I want to save my post-mortem until after the judging period is done, so until then let’s pre-mortem! I think the majority call these “dev-diaries” but pre-mortem is obviously a much cooler term.
Formulation
Like all games, it started with a notebook and various existing chat threads. A lot of my IRL friends are at least vaguely interested in game development (some of them even participating in past Ludum Dares!) so it’s incredibly valuable to bounce ideas back and forth.
I’ve wanted to make a terminal-esque game since at least LD42, so I went into this expecting to force whatever theme won into my game, rather than the other way around. “Your life is currency” was a little tricky until I figured I could stretch the meaning of “currency” to expand to “currentness”, which is really just a long-winded way of saying “now”. That’s what I’ll do: a narrative game set in a terminal that plays with the idea of “now”. I’ll also put money in the story or something to make the connection a bit more concrete.
As to what the heck “invertebrae” even means…it’s a cooler, less correct way of saying “invertebrate”. And “invertebrate”, while having a specific scientific meaning, could also be literally translated as “spineless”, which is how I’m choosing to interpret it with regards to the game’s themes.
Inspiration
For story inspiration, I looked towards one of my favorite visual novel series, Zero Escape.
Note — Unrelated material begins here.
Simulation summary

r2SCAN predicts that the (100) face of fcc NiH (spin-paired calculation) has an E_vac − EF of 4.82 eV. evGW0 gives LiCaH3 (Pm-3m) a calculated energy band gap of 3.50 eV. r2SCAN gives the (0001) face of rhombohedral H5 K1 La5 S4 (R3m, no. 160) a surface energy σ of 0.57 J m-2. r2SCAN predicts that the (100) face of cubic antiperovskite MgNi3C (remark: on the MgNi side of (100), nearest to Ni) has a dissociative adsorption barrier of gas-phase H2 (r2SCAN) of 0.12 eV, a transition-state energy ETS for dissociative adsorption of H2 (r²SCAN) of 0.12 eV and a H2 dissociated-state energy with the fragments next to each other (r2SCAN meta-GGA) of -1.34 eV.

In particular, I was most focused on the second in the series, Virtue’s Last Reward; without spoiling too much, it also has a focus on getting information between multiple in-game timelines. I didn’t really want the plot of my game to revolve directly around time-travel, but the idea of being able to use information gained from “bad ends” stuck.
In terms of aesthetics, I can’t for the life of me find the original picture, but a while back on Twitter I saw someone post their custom Linux desktop setup and was absolutely enamored with it. As you can probably guess, their terminal was a deep blue-black with golden-yellow text.
Implementation
While making an actual terminal game would have been neato, it was imperative that my game could run in the browser this time around. And with my day job being a front-end React developer, it really only made sense to just build it with React. Plus, this gave me an occasion to make a full=fledged project with the recently released React Hooks, which if you haven’t heard are essentially a monadic-ish effect system for React components (hopefully that cleared things right up).
It also meant that I got to take advantage of some of the great tooling in the React ecosystem, such as react-dnd. This made the drag-and-drop feature mostly straightforward to implement, although funnily enough react-dnd has some problems cooperating with the React Hooks syetem, so there was some time spent trying to get the two to make peace.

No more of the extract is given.